RFR 8027434: "-XX:OnOutOfMemoryError" uses fork instead of vfork
Florian Weimer
fw at deneb.enyo.de
Thu Sep 27 19:46:15 UTC 2018
* Thomas Stüfe:
> Incidentally, we have a kind-of-self-healing mechanism in error
> reporting, where error reporting is done in steps and if one steps
> takes too long it gets interrupted via signal and we continue with the
> next step. This mechanism still does not cover onError, but it could
> be made to do so. Wonder whether that would be useful.
That sounds like too much work for a vfork-based approach being
reliable.
You could call the clone system call (not the glibc wrapper) directly
and get a classic fork, but without fork handlers. But the new
process will be in an iffy state as a result. Recent glibc versions
have eliminated the PID cache, so at least that source of
clone-specific bugs is gone, but there are other things that will not
work. Most async-signal-safe functions should work.
>> vfork might actually be safer in this context because it does not run
>> any fork handlers, but only if you take the required measures to use
>> it safely. On the other hand, the rest of the process will keep
>> running, so you don't get the snapshot functionality that comes from
>> fork.
>>
>> In my opinion (reflected in the cited article), crash handlers should
>> live outside the process, at least on Linux.
>
> I do not think anyone uses this mechanism to get cores, or? The VM
> will print an hs-err file, then abort with core. Usually that core is
> still "close enough" to the crash cause to be useful - especially
> since the error handler never unwinds the stack.
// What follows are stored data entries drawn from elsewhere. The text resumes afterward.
Estimates, from a fitted model

ML-estimated shear modulus [GPa]:
Co$_3$B$_4$AgF$_{19}$: 14.5
MgGe$_2$: 27.1
Ga$_2$SrSm$_2$O$_7$: 83
Al$_{3.5}$Si$_{1.5}$Co$_2$: 90
Al$_2$Tm$_2$BaO$_7$: 96
Tl6V4WO16: 15.3
CdH$_5$C$_5$BrN$_6$O: 6.3
TiSiO$_4$: 89
Y$_{0.85}$Gd$_{0.15}$: 23.8
Al$_2$BaDy$_2$S$_7$: 28.4
Ca3.57Nd1.43Ge4 [Pnma]: 36.8
Pd$_3$Bi$_2$IrS$_8$: 26.4
LaAsS$_4$: 18.2
Sc$_8$Si$_7$Ge: 72
Co0.93Ni0.07Sb3: 60
Nd4FeGa12 [Im-3m]: 48.0
La$_2$Li$_3$As$_3$: 39.7
W$_2$Si: 133
Co2SnH2O5: 54
Mg3Pb2: 16.9
BO2: 15.1
Ni$_4$As$_{9.1}$Sn$_{2.9}$: 46.6
BaGe$_2$Y$_2$: 32.5
GdCa$_2$H$_{13}$Se$_2$O$_7$: 16.3
TlInTe$_{1.8}$O$_{0.2}$: 13.5
Bi$_2$Be$_3$ [No. 164]: 27.5
F: 3.52
CuSnCo: 55
TaO$_{0.0298}$C$_{0.9642}$: 215
ScAsTe$_2$Se$_8$: 13.8
Mn$_2$BaCo$_2$O$_7$: 48.4
MnNd: 19.5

Estimates from a network trained on simulations for real and hypothetical materials (not first-principles results).

Calculations on Co$_2$MnGe(110) on a ZnRh$_2$O$_4$(100) substrate with ML-r2SCAN+rVV10 with HSE06 band edges (remark: this method failed a lab check) yield an n-SBH of 1.6 eV.
With ML-r²SCAN, we obtain for the TaMoN/ZnO(000$\bar{1}$) contact an areal energy density of the interface of -2.6 J m-2.
With ML-r2SCAN+rVV10, we obtain for Se and Mn on each other's sites in Mn7V4AgSe16 in P4mm (charge: 0) a close anti-site pair energy of 2.8 eV.
Calculations on YMg$_{10}$Ag$_2$ intermetallic in Fmmm, No. 69 with ML-r²SCAN yield a formation enthalpy of -0.1 eV atom⁻¹.
With ML-r2SCAN+rVV10, we obtain for AsPSe glass (atomic ratio As:P:Se = 14:4:82) (remark: a learned potential made the glass) a Young's modulus of 13 GPa.
With ML-r2SCAN+rVV10, we obtain for ZnSe$_2$(100)/InP(111)B (remark: this method failed a lab check) a work of separation per unit area of 1.0 J m-2.
Calculations on the (331) surface of RuV$_{63}$N$_{64}$ (ruthenium vanadium nitride) in Fm$\bar{3}$m, No. 225 with ML-r²SCAN yield a specific surface energy of 2.3 J m-2.
Calculations on migration of the Mo interstitial in Mo (path: the easiest) with ML-r2SCAN on a learned potential's paths yield an activation energy for migration of 0.1 eV.
Calculations on the (010) surface of ordered Na$_2$AgAs$_{0.5}$P$_{0.5}$ in Amm2, No. 38 (from the bulk band edges) with ML-HSE yield a VBM depth below vacuum of 3.3 eV.
With ML-r2SCAN+rVV10, we obtain for the (11$\bar{2}$0) surface of Ge3 Si1 Te5 in P3m1, No. 156 a specific surface energy of 0.4 J m-2.
With ML-r2SCAN+rVV10, we obtain for the (011) surface of CaBiCuS$_3$ (calcium bismuth copper sulfide) in P2$_1$/m, No. 11 a VBM depth below vacuum of 4.4 eV.
Calculations on As1 Au2 Bi1 Sb1 Se7 in P1, No. 1 with ML-r2SCAN+rVV10 yield an estimated energy band gap of 0.0 eV.
Calculations on the (100) surface of Ca2OTe in P4/nmm (from the bulk band edges) with ML-r2SCAN+rVV10 yield a VBM depth below vacuum of 4.3 eV.
With ML-r2SCAN+rVV10, we obtain for Ta$_{13.3}$Zn$_{9.1}$In$_8$Mg$_{7.6}$O$_{62}$ glass (remark: a learned potential made the glass) a Young's modulus of 105 GPa.
With ML-r²SCAN, we obtain for Ba$_2$In$_7$Si (barium indium silicide) in P$\bar{4}$m2, No. 115 a Drude plasma frequency of 4.0 eV.
With ML-r²SCAN, we obtain for TcRu3 in P63/mmc a bulk elastic modulus of 343 GPa.
Calculations on Al$_2$Ag$_2$Bi$_3$Au$_2$ intermetallic in I$\bar{4}$m2, No. 119 with ML-r²SCAN yield a Drude plasma frequency of 4.5 eV.
Calculations on La$_5$Sn$_3$N (lanthanum tin nitride) in C2/m, No. 12 with ML-r²SCAN yield a r2SCAN plasma frequency of 0.8 eV.
Calculations on Hf$_2$Os$_4$GaGe (hafnium osmium gallium germanide) in R$\bar{3}$m, No. 166 with ML-r²SCAN yield a formation enthalpy of -0.4 eV atom⁻¹.
Calculations on C:H glass (56 at.% C and 44 at.% H, 1.698 g/cm3) with ML-r2SCAN+rVV10 (remark: a learned potential made the glass) yield a Young's modulus of 89 GPa.
With ML-r2SCAN+rVV10 with HSE06 band edges, we obtain for TiSi(001) on an As$_2$Te$_3$(201) substrate (remark: this method failed a lab check) an n-SBH of 0.2 eV.
With ML-r2SCAN+rVV10, we obtain for bilayer BiTe$_2$S$_7$ (remark: this method failed a lab check) a separation energy per unit area of 0.31 J m-2.
With ML-r²SCAN, we obtain for the (0001) surface of NiBi$_2$Te$_4$ (nickel bismuth telluride) in R$\bar{3}$m, No. 166 a VBM depth below vacuum of 5.2 eV.
Calculations on VN(100) on a LaAsTe(101) substrate with ML-r2SCAN+rVV10 with HSE06 band edges (remark: this method failed a lab check) yield an n-SBH of 0.2 eV.
With ML-r²SCAN, we obtain for BaPtZnSn2 in P4/nmm a formation enthalpy of -0.7 eV atom⁻¹.
Calculations on paired Pd-on-Au and Au-on-Pd antisites in Bi$_6$PdAu$_2$ intermetallic in Immm, No. 71 (charge: 0) with ML-r²SCAN yield a close anti-site pair energy of 0.2 eV.
Calculations on the (311) surface of AuHgAs (gold mercury arsenide) in Fm$\bar{3}$m, No. 225 with ML-r2SCAN+rVV10 yield a specific surface energy of 0.5 J m-2.
With ML-HSE, we obtain for Ga$_{11}$AlO$_{18}$ (gallium aluminum oxide) in P3, No. 143 an estimated energy band gap of 4.6 eV.
With ML-r²SCAN, we obtain for Cu1 La1 O6 Sb1 Sr1 in Pc, No. 7 a static dielectric constant κ of 19.
With ML-HSE, we obtain for Sn$_{\mathrm{In}}$ in BaIn$_2$O$_4$ (barium indium oxide) in P2$_1$/m, No. 11 (remark: further charges may be stable) an acceptor level (0/-) above E$_v$ of 3.8 eV.
With ML-r²SCAN, we obtain for paired Lu-on-La and La-on-Lu antisites in La$_3$LuO$_6$ (lanthanum lutetium oxide) in R3, No. 146 (charge: 0) a close anti-site pair energy of 0.1 eV.
Calculations on SnTe glass (atomic ratio Sn:Te = 83:17) with ML-r2SCAN+rVV10 (remark: a learned potential made the glass) yield a Young's modulus of 40 GPa.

# Estimates from a network trained on simulations for real and hypothetical materials (not simulated directly)

crystal  functional  remark  result
In0.9375Ga0.0625As0.3125P0.6875/Al0.5Ga0.5As0.3125Sb0.6875 on InP(001)  ML-HSE06 + SOC  this method failed a lab check  VBO (In0.9375Ga0.0625As0.3125P0.6875 relative to Al0.5Ga0.5As0.3125Sb0.6875) -0.64 eV
InxGa1−xP (x = 0.5)/GaP interface on a (001) GaAs substrate  ML-HSE06 + SOC  this method failed a lab check  VBO (In0.5Ga0.5P relative to GaP) -0.18 eV
In0.125Ga0.875As0.1875Sb0.8125/GaAs0.0625Sb0.9375 on GaAs(110)  ML-HSE06 + SOC  this method failed a lab check  VBO (In0.125Ga0.875As0.1875Sb0.8125 relative to GaAs0.0625Sb0.9375) -0.04 eV
AlxGa1−xAs (x = 0.125)/AlAs1−xPx (x = 0.0625) interface on a (001) In0.4375Ga0.5625P substrate  ML-HSE06 + SOC  this method failed a lab check  VBO (Al0.125Ga0.875As relative to AlAs0.9375P0.0625) 0.55 eV
Al0.1875Ga0.8125Sb/In0.625Al0.375P on In0.0625Al0.9375Sb(110)  ML-HSE06 + SOC  this method failed a lab check  VBO (Al0.1875Ga0.8125Sb relative to In0.625Al0.375P) 0.75 eV
Si1−xGex (x = 0.9375)/Si1−xGex (x = 0.125) interface on a (001) Si substrate  ML-HSE06 + SOC  this method failed a lab check  VBO (Si0.0625Ge0.9375 relative to Si0.875Ge0.125) 0.86 eV
Cd0.4375Mg0.5625S0.4375Te0.5625/GaSb interface on a (001) ZnTe substrate  ML-HSE06 + SOC  this method failed a lab check  VBO (Cd0.4375Mg0.5625S0.4375Te0.5625 relative to GaSb) -1.37 eV
In0.4375Al0.5625As0.625P0.375/InxGa1−xP (x = 0.625) interface on a (110) AlAs0.625Sb0.375 substrate  ML-HSE06 + SOC  this method failed a lab check  VBO (In0.4375Al0.5625As0.625P0.375 relative to In0.625Ga0.375P) -0.03 eV
GaAs1−xPx (x = 0.1875)/GaAs1−xSbx (x = 0.4375) interface on a (001) In0.3125Al0.6875P substrate  ML-HSE06 + SOC  this method failed a lab check  VBO (GaAs0.8125P0.1875 relative to GaAs0.5625Sb0.4375) -0.73 eV
InxGa1−xAs (x = 0.6875)/InAs1−xPx (x = 0.125) interface on a (001) InAs substrate  ML-HSE06 + SOC  this method failed a lab check  VBO (In0.6875Ga0.3125As relative to InAs0.875P0.125) 0.13 eV
CdS1−xTex (x = 0.375)/InP interface on a (001) InP substrate  ML-HSE06 + SOC  this method failed a lab check  VBO (CdS0.625Te0.375 relative to InP) 0.12 eV
GaAs1−xSbx (x = 0.1875)/In0.375Ga0.625As0.4375P0.5625 interface on a (001) GaAs substrate  ML-HSE06 + SOC  this method failed a lab check  VBO (GaAs0.8125Sb0.1875 relative to In0.375Ga0.625As0.4375P0.5625) 0.48 eV
MgSe0.75Te0.25/GaAs0.375Sb0.625 on GaSb(110)  ML-HSE06 + SOC  this method failed a lab check  VBO (MgSe0.75Te0.25 relative to GaAs0.375Sb0.625) -1.87 eV
Al0.1875Ga0.8125As/GaAs0.375P0.625 on GaAs(001)  ML-HSE06 + SOC  this method failed a lab check  VBO (Al0.1875Ga0.8125As relative to GaAs0.375P0.625) 0.06 eV
AlxGa1−xP (x = 0.8125)/ZnS interface on a (001) In0.125Al0.875As substrate  ML-HSE06 + SOC  this method failed a lab check  VBO (Al0.8125Ga0.1875P relative to ZnS) 0.59 eV
InxGa1−xP (x = 0.1875)/In0.125Al0.5Ga0.375As interface on a (110) Ge substrate  ML-HSE06 + SOC  this method failed a lab check  VBO (In0.1875Ga0.8125P relative to In0.125Al0.5Ga0.375As) -0.19 eV
MgS1−xSex (x = 0.3125)/Al0.125Ga0.875As0.9375P0.0625 interface on a (110) Ge substrate  ML-HSE06 + SOC  this method failed a lab check  VBO (MgS0.6875Se0.3125 relative to Al0.125Ga0.875As0.9375P0.0625) -2.19 eV
InxGa1−xAs (x = 0.1875)/Si interface on a (110) GaAs substrate  ML-HSE06 + SOC  this method failed a lab check  VBO (In0.1875Ga0.8125As relative to Si) 0.19 eV
AlxGa1−xN (x = 0.9375)/InxGa1−xN (x = 0.1875) interface on a (0001) GaN substrate  ML-HSE06 + SOC  this method failed a lab check  VBO (Al0.9375Ga0.0625N relative to In0.1875Ga0.8125N) -0.74 eV
InxGa1−xAs (x = 0.625)/In0.6875Al0.3125As0.875Sb0.125 interface on a (110) GaSb substrate  ML-HSE06 + SOC  this method failed a lab check  VBO (In0.625Ga0.375As relative to In0.6875Al0.3125As0.875Sb0.125) 0.07 eV
ZnO/InxGa1−xN (x = 0.25) interface on a (0001) GaN substrate  ML-HSE06 + SOC  this method failed a lab check  VBO (ZnO relative to In0.25Ga0.75N) -0.15 eV
AlxGa1−xAs (x = 0.125)/GaAs1−xPx (x = 0.4375) interface on a (001) AlAs0.8125Sb0.1875 substrate  ML-HSE06 + SOC  this method failed a lab check  VBO (Al0.125Ga0.875As relative to GaAs0.5625P0.4375) 0.02 eV
CdS/Zn0.5625Cd0.3125Mg0.125Se interface on a (001) InP substrate  ML-HSE06 + SOC  this method failed a lab check  VBO (CdS relative to Zn0.5625Cd0.3125Mg0.125Se) -0.50 eV
In0.3125Ga0.6875As0.3125Sb0.6875/InAs interface on a (001) InP substrate  ML-HSE06 + SOC  this method failed a lab check  VBO (In0.3125Ga0.6875As0.3125Sb0.6875 relative to InAs) 0.57 eV
InAs1−xSbx (x = 0.0625)/InxAl1−xAs (x = 0.1875) interface on a (001) GaSb substrate  ML-HSE06 + SOC  this method failed a lab check  VBO (InAs0.9375Sb0.0625 relative to In0.1875Al0.8125As) 0.20 eV
InxGa1−xN (x = 0.125)/AlN interface on a (0001) GaN substrate  ML-HSE06 + SOC  this method failed a lab check  VBO (In0.125Ga0.875N relative to AlN) 0.68 eV
Hg0.5625Cd0.4375S0.125Se0.875/MgSe1−xTex (x = 0.25) interface on a (001) InP substrate  ML-HSE06 + SOC  this method failed a lab check  VBO (Hg0.5625Cd0.4375S0.125Se0.875 relative to MgSe0.75Te0.25) 0.50 eV
Al0.0625Ga0.9375Sb/InAs on AlSb(110)  ML-HSE06 + SOC  this method failed a lab check  VBO (Al0.0625Ga0.9375Sb relative to InAs) 0.54 eV
InAs/Hg0.375Mg0.625S on InP(001)  ML-HSE06 + SOC  this method failed a lab check  VBO (InAs relative to Hg0.375Mg0.625S) 1.49 eV
In0.1875Ga0.8125As0.5625P0.4375/GaAs0.625P0.375 on In0.0625Al0.9375P(001)  ML-HSE06 + SOC  this method failed a lab check  VBO (In0.1875Ga0.8125As0.5625P0.4375 relative to GaAs0.625P0.375) 0.04 eV
CdSe/MgS0.9375Se0.0625 on InAs(110)  ML-HSE06 + SOC  this method failed a lab check  VBO (CdSe relative to MgS0.9375Se0.0625) 0.97 eV
InP/Hg0.125Cd0.8125Mg0.0625S0.4375Se0.5625 interface on a (001) InAs substrate  ML-HSE06 + SOC  this method failed a lab check  VBO (InP relative to Hg0.125Cd0.8125Mg0.0625S0.4375Se0.5625) 0.55 eV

A fitted model's guesses for possibly hypothetical materials (not calculations).

We ran ML-r²SCAN+rVV10 on Al1 Ni1 Ti3 Zn3 (P4mm) and found that its volume per atom is 14.5 Å3/atom.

Estimates, from a fitted model

Table. ML-estimated elastic constant c11 [GPa].
LaMn0.92Cd0.08O3.15, 220
Sn5Zn8 (I-43m, #217), 90
Al2H7K, 39
Cl2Na2O9Tl2, 50
LaSb3, 90
Nb5P3 (P63/mcm, #193), 360
TaTiV, 180
B0.96Ga0.04As, 260
Ti0.82Mo0.18, 180
Mg0.5Mn0.5O, 260
Al2As3La, 120
Cd2Si, 110
Br0.2Ne0.8, 5.6
ErF4Rb, 90
KNiBr3, 35
Rh0.04Hf0.96C0.982, 504
HoNi2Si2N, 280
CrGe2, 210
Mg0.23Nb0.77PbO3, 150
Ge7Pt3, 210
Al0.8La1.264Gd5.056W0.88, 76
SmW, 140
F5NiTl3, 60
CaGa3, 90
Mn0.98Mg0.01Ca0.01C0.7N0.3O3 (R-3c, #167), 150
Bi3Cl19CsNa3Rb6, 34
OTm, 330
F2, 6.3
Ni0.99Au0.01, 260
MoNbTi, 260
Cl3KZn, 31
Br6K2S, 23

ML estimates:

ML-r2SCAN+U predicts that NiCoO3 (space group P-1) (remark: without LO-TO splitting) has a highest Γ-point phonon frequency of 656 1/cm.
{"compound": "ZnAlAsTe", "space_group": "R3m", "system": "temperature: 300", "method": "ML-r2SCAN+rVV10", "isotropic average of the lattice thermal conductivity tensor at 300 K without isotopic disorder (phonon Boltzmann equation, r2SCAN meta-GGA) [W/(m·K)]": 24.3}
{"compound": "AgZn7Ge8As15Se", "space_group": "P1", "method": "ML-r²SCAN", "compression modulus [GPa]": 68}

The idea is to have a plugin in the crash handler mechanism that
extracts that data from the frozen process image, before the core file
is written to disk (which may never happen). ABRT has plugins, but I
don't know if this part is pluggable.
Writing coredumps to disk is usually not an option, I agree. Perhaps
coredumps could work in more cases if the Java heap was marked
MADV_DONTDUMP as an option. Then it would only contain native memory
and of a more digestable size. But that's getting off-topic.